LINCOLN, Neb. - Nebraska lawmakers rejected a measure to repeal the death penalty Tuesday, a month after the courts left the state with no way to execute its killers.

Twenty senators voted for the bill (LB1063) that would have changed the maximum penalty to life in prison without possibility of parole. It would have taken 25 votes to move past the first round of debate and 30 votes to overcome an expected veto from Republican Gov. Dave Heineman.

Sen. Ernie Chambers of Omaha said the vote was no surprise, but that he ended his career as he started it - fighting for what his conscience told him was right. Term limits will push Chambers, who has introduced bills to repeal the death penalty every year for the past three decades, out of the Capitol after this legislative session.

"Years down the line I can live a lot more comfortably with what I've done these 38 years than what my colleagues can do," Chambers said.

Senators voted down a similar repeal measure in the first round last year by just one vote. Bills must go through three rounds before they get final approval.

Heineman applauded the vote, and said the focus now should be on deciding a legal method of execution for the state.

The state Supreme Court ruled in February that the electric chair, the state's sole means of putting inmates to death, amounts to cruel and unusual punishment.

The most likely alternative - lethal injection - is under federal review in a Kentucky case that questions whether the execution drugs commonly used risk causing excruciating pain, in violation of the U.S. Constitution. The U.S. Supreme Court is expected to rule by June.

Sen. Brad Ashford of Omaha, who along with Chambers led the charge to repeal the death penalty, shrugged off questions about whether Chambers' departure might hurt chances the death penalty will be abolished in the future. Ashford has his sights set on a possible lethal injection debate.

"If we don't pass a bill on lethal injection, we don't have a death penalty," Ashford said shortly after the vote Tuesday.

Heineman could bring legislation to change the method of execution this session, or he could call a special session. He said he had not decided whether to do either.

But Chambers said there's a good chance the full Legislature won't consider lethal injection this year.

He said he believed members of the Judiciary Committee would not advance a bill to change the method of execution. It would take 30 votes to override the committee, which Chambers said his opponents don't have.

"It would be foolish for the governor to call a special session," Chambers said. "My term doesn't end until January of next year."

The last execution in the state was in 1997, when Robert Williams was put to death by electrocution.

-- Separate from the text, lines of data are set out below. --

[rev-vdW-DF2] NH2 on acac-precovered Rh(111) (1.3 acac/nm²), 1.57 nm² cell, acac: acetylacetonate: minimum adsorbate–surface N–Rh distance = 2.06 angstrom, r_max(N–H), adsorbate-internal bonds = 1.03 angstrom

crystal & space group & system & method & result & experiment \\
\hline
GaGeTe(0001) slab & R-3m & - & r2SCAN+D4 & γ$_{surf}$ 0.11 J/m² & - \\
L21 AlVNi$_{2}$(331) slab & - & no spin & r2SCAN & γ$_{surf}$ 2.27 J/m² & - \\
Sn$_{3}$Ti$_{2}$(111) slab & Cmce & - & RPBE & E$_{ads}$(H) from RPBE -0.55 eV & - \\
VSc$_{4}$Zn$_{3}$Ag$_{8}$F$_{28}$ & P-1 & - & r2SCAN & crystallographic density D$_{x}$ 4.93 g/cc; energy above the lowest-energy combination of other phases 66 meV/atom; atomization energy per atom 4.36 eV per atom & - \\
Al$_{3}$GaO$_{6}$ & R-3 & Li$_{i}$ center & the study of a defect (r2SCAN, against HSE06's band edges, with one trapped carrier's self-interaction removed) & mid-gap defect formation energy in the most favourable chemical-potential limit 1.60 eV; formation energy of interstitial Li at mid-gap, referenced to elemental Li -0.74 eV & - \\
BeHg$_{3}$S$_{4}$ & I-42m & - & an optimally tuned hybrid (PBE-based) & tuned short-range exact-exchange admixture 24.9 %; ⟨r²⟩ − ⟨r⟩² of the Wannier function used for tuning 2.37 Å² & - \\
V$_{4}$Al$_{2}$O$_{9}$ & C2/c & - & r2SCAN+U & cell volume per atom 9.6 Å³/atom & - \\
BeHgGe2As4 & I-4 & - & HSE06 & calculated direct band gap 0.82 eV; calculated energy gap including spin-orbit interaction 0.68 eV & - \\
Ni$_{4}$HfP$_{2}$ & P4$_{2}$/mnm & - & r2SCAN & ΔE$_{f}$ -0.80 eV per atom & - \\
aeschynite-type Ta$_{2}$CaO$_{6}$ & - & - & TASK & calculated direct–fundamental bandgap difference (TASK) 0.00 eV & - \\
cobaltite (CoAsS) & - & - & r2SCAN & crystallographic density D$_{x}$ 6.41 g/cc; energy above the lowest-energy combination of other phases 6 meV/atom; atomization energy per atom 3.97 eV per atom & density = 6.33 g/cm³ \\
Au4In3Sn2Sb & P3m1 & - & r2SCAN+rVV10 & magnetic moment per atom 0.00 μB per atom & - \\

Death row inmate Carey Dean Moore was scheduled to be executed in May of last year, but the Nebraska Supreme Court halted it less than a week before he was supposed to be put to death. The court said at the time it must reconsider whether the electric chair amounts to cruel and unusual punishment given a "changing legal landscape."

The court said in its February opinion that evidence shows that electrocution inflicts "intense pain and agonizing suffering" and that it "has proven itself to be a dinosaur more befitting the laboratory of Baron Frankenstein" than a state prison.

The state attorney general has asked state Supreme Court justices to reconsider their ruling on the electric chair, although he said he doesn't expect them to change their minds. He's still considering an appeal to the U.S. Supreme Court.